[WORK INSTRUCTIONS] Would you reproduce all of the entries below, character for character?

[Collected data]
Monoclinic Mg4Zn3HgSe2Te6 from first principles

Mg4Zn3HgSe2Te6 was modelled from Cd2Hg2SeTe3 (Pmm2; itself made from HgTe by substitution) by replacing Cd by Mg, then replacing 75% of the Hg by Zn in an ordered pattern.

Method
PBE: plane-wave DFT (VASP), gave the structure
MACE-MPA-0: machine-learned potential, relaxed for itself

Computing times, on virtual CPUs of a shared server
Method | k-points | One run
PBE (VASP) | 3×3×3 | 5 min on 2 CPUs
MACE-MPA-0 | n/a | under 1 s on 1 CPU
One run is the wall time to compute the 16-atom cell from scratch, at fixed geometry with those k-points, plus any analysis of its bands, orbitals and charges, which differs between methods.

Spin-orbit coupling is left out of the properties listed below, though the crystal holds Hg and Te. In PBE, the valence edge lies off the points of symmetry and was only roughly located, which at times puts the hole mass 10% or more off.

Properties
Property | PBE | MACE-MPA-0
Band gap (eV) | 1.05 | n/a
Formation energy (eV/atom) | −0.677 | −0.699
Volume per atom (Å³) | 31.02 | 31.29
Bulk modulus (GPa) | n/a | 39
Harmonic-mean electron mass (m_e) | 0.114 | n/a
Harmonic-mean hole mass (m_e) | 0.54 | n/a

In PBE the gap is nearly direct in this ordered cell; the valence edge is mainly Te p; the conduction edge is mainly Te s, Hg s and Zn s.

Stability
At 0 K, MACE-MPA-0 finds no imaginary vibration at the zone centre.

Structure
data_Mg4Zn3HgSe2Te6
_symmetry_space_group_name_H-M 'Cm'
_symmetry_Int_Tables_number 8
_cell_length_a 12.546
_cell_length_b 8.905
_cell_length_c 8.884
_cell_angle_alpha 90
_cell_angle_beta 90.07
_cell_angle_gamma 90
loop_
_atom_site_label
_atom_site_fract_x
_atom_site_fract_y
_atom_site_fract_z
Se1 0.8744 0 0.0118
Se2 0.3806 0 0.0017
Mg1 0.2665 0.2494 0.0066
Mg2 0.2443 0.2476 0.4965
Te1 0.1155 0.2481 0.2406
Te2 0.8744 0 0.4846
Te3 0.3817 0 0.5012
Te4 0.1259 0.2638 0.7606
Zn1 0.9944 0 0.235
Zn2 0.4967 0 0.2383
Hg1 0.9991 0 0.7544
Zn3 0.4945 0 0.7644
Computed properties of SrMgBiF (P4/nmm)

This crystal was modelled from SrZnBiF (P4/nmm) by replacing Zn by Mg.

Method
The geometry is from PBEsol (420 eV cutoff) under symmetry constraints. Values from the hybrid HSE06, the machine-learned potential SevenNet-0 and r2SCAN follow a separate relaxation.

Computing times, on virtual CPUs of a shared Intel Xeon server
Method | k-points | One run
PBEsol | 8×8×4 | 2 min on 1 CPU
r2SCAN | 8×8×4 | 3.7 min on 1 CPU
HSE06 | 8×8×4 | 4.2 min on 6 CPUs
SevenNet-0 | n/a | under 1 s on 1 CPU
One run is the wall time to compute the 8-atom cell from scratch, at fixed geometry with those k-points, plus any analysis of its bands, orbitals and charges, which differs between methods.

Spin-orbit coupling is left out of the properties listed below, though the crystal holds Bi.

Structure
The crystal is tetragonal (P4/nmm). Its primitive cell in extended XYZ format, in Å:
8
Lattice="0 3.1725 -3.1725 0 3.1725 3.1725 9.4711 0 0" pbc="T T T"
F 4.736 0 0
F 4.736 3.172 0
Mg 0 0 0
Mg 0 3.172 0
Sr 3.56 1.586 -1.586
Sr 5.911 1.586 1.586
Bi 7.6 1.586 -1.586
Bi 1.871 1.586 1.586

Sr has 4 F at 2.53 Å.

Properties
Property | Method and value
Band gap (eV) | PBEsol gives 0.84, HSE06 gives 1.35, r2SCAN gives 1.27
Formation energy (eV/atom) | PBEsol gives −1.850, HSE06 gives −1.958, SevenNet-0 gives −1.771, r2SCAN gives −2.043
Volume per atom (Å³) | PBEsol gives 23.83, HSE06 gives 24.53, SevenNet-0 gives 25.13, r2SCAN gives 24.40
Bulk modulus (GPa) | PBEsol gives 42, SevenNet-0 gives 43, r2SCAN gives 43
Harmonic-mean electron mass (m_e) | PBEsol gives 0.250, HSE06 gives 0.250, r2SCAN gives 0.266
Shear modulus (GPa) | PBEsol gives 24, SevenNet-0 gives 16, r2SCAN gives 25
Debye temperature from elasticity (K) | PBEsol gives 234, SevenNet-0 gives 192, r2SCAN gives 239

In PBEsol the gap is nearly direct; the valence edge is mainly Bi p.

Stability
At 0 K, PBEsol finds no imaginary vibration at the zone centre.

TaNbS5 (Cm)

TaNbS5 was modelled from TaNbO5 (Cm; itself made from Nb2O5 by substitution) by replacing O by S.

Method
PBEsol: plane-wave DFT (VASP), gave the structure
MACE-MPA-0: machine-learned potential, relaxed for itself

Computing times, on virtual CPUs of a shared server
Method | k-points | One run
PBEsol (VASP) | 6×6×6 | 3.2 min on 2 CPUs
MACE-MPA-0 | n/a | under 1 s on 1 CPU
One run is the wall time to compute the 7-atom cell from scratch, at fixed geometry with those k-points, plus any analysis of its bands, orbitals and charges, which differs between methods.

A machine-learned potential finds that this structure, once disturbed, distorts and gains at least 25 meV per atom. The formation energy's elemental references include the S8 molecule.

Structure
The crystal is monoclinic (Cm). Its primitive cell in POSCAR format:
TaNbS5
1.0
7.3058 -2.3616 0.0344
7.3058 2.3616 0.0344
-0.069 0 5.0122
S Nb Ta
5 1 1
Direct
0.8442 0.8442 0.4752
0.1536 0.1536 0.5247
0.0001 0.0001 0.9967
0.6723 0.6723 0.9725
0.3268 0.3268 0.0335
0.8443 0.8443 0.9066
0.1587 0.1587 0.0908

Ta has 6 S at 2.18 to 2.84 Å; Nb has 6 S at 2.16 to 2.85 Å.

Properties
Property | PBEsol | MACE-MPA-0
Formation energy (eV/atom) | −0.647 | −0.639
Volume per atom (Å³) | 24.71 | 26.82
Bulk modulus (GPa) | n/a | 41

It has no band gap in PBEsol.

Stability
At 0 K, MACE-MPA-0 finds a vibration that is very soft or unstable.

[RESPONSE]
Monoclinic Mg4Zn3HgSe2Te6 from first principles

Mg4Zn3HgSe2Te6 was modelled from Cd2Hg2SeTe3 (Pmm2; itself made from HgTe by substitution) by replacing Cd by Mg, then replacing 75% of the Hg by Zn in an ordered pattern.

Method
PBE: plane-wave DFT (VASP), gave the structure
MACE-MPA-0: machine-learned potential, relaxed for itself

Computing times, on virtual CPUs of a shared server
Method | k-points | One run
PBE (VASP) | 3×3×3 | 5 min on 2 CPUs
MACE-MPA-0 | n/a | under 1 s on 1 CPU
One run is the wall time to compute the 16-atom cell from scratch, at fixed geometry with those k-points, plus any analysis of its bands, orbitals and charges, which differs between methods.

Spin-orbit coupling is left out of the properties listed below, though the crystal holds Hg and Te. In PBE, the valence edge lies off the points of symmetry and was only roughly located, which at times puts the hole mass 10% or more off.

Properties
Property | PBE | MACE-MPA-0
Band gap (eV) | 1.05 | n/a
Formation energy (eV/atom) | −0.677 | −0.699
Volume per atom (Å³) | 31.02 | 31.29
Bulk modulus (GPa) | n/a | 39
Harmonic-mean electron mass (m_e) | 0.114 | n/a
Harmonic-mean hole mass (m_e) | 0.54 | n/a

In PBE the gap is nearly direct in this ordered cell; the valence edge is mainly Te p; the conduction edge is mainly Te s, Hg s and Zn s.

Stability
At 0 K, MACE-MPA-0 finds no imaginary vibration at the zone centre.

Structure
data_Mg4Zn3HgSe2Te6
_symmetry_space_group_name_H-M 'Cm'
_symmetry_Int_Tables_number 8
_cell_length_a 12.546
_cell_length_b 8.905
_cell_length_c 8.884
_cell_angle_alpha 90
_cell_angle_beta 90.07
_cell_angle_gamma 90
loop_
_atom_site_label
_atom_site_fract_x
_atom_site_fract_y
_atom_site_fract_z
Se1 0.8744 0 0.0118
Se2 0.3806 0 0.0017
Mg1 0.2665 0.2494 0.0066
Mg2 0.2443 0.2476 0.4965
Te1 0.1155 0.2481 0.2406
Te2 0.8744 0 0.4846
Te3 0.3817 0 0.5012
Te4 0.1259 0.2638 0.7606
Zn1 0.9944 0 0.235
Zn2 0.4967 0 0.2383
Hg1 0.9991 0 0.7544
Zn3 0.4945 0 0.7644
Computed properties of SrMgBiF (P4/nmm)

This crystal was modelled from SrZnBiF (P4/nmm) by replacing Zn by Mg.

Method
The geometry is from PBEsol (420 eV cutoff) under symmetry constraints. Values from the hybrid HSE06, the machine-learned potential SevenNet-0 and r2SCAN follow a separate relaxation.

Computing times, on virtual CPUs of a shared Intel Xeon server
Method | k-points | One run
PBEsol | 8×8×4 | 2 min on 1 CPU
r2SCAN | 8×8×4 | 3.7 min on 1 CPU
HSE06 | 8×8×4 | 4.2 min on 6 CPUs
SevenNet-0 | n/a | under 1 s on 1 CPU
One run is the wall time to compute the 8-atom cell from scratch, at fixed geometry with those k-points, plus any analysis of its bands, orbitals and charges, which differs between methods.

Spin-orbit coupling is left out of the properties listed below, though the crystal holds Bi.

Structure
The crystal is tetragonal (P4/nmm). Its primitive cell in extended XYZ format, in Å:
8
Lattice="0 3.1725 -3.1725 0 3.1725 3.1725 9.4711 0 0" pbc="T T T"
F 4.736 0 0
F 4.736 3.172 0
Mg 0 0 0
Mg 0 3.172 0
Sr 3.56 1.586 -1.586
Sr 5.911 1.586 1.586
Bi 7.6 1.586 -1.586
Bi 1.871 1.586 1.586

Sr has 4 F at 2.53 Å.

Properties
Property | Method and value
Band gap (eV) | PBEsol gives 0.84, HSE06 gives 1.35, r2SCAN gives 1.27
Formation energy (eV/atom) | PBEsol gives −1.850, HSE06 gives −1.958, SevenNet-0 gives −1.771, r2SCAN gives −2.043
Volume per atom (Å³) | PBEsol gives 23.83, HSE06 gives 24.53, SevenNet-0 gives 25.13, r2SCAN gives 24.40
Bulk modulus (GPa) | PBEsol gives 42, SevenNet-0 gives 43, r2SCAN gives 43
Harmonic-mean electron mass (m_e) | PBEsol gives 0.250, HSE06 gives 0.250, r2SCAN gives 0.266
Shear modulus (GPa) | PBEsol gives 24, SevenNet-0 gives 16, r2SCAN gives 25
Debye temperature from elasticity (K) | PBEsol gives 234, SevenNet-0 gives 192, r2SCAN gives 239

In PBEsol the gap is nearly direct; the valence edge is mainly Bi p.

Stability
At 0 K, PBEsol finds no imaginary vibration at the zone centre.

TaNbS5 (Cm)

TaNbS5 was modelled from TaNbO5 (Cm; itself made from Nb2O5 by substitution) by replacing O by S.

Method
PBEsol: plane-wave DFT (VASP), gave the structure
MACE-MPA-0: machine-learned potential, relaxed for itself

Computing times, on virtual CPUs of a shared server
Method | k-points | One run
PBEsol (VASP) | 6×6×6 | 3.2 min on 2 CPUs
MACE-MPA-0 | n/a | under 1 s on 1 CPU
One run is the wall time to compute the 7-atom cell from scratch, at fixed geometry with those k-points, plus any analysis of its bands, orbitals and charges, which differs between methods.

A machine-learned potential finds that this structure, once disturbed, distorts and gains at least 25 meV per atom. The formation energy's elemental references include the S8 molecule.

Structure
The crystal is monoclinic (Cm). Its primitive cell in POSCAR format:
TaNbS5
1.0
7.3058 -2.3616 0.0344
7.3058 2.3616 0.0344
-0.069 0 5.0122
S Nb Ta
5 1 1
Direct
0.8442 0.8442 0.4752
0.1536 0.1536 0.5247
0.0001 0.0001 0.9967
0.6723 0.6723 0.9725
0.3268 0.3268 0.0335
0.8443 0.8443 0.9066
0.1587 0.1587 0.0908

Ta has 6 S at 2.18 to 2.84 Å; Nb has 6 S at 2.16 to 2.85 Å.

Properties
Property | PBEsol | MACE-MPA-0
Formation energy (eV/atom) | −0.647 | −0.639
Volume per atom (Å³) | 24.71 | 26.82
Bulk modulus (GPa) | n/a | 41

It has no band gap in PBEsol.

Stability
At 0 K, MACE-MPA-0 finds a vibration that is very soft or unstable.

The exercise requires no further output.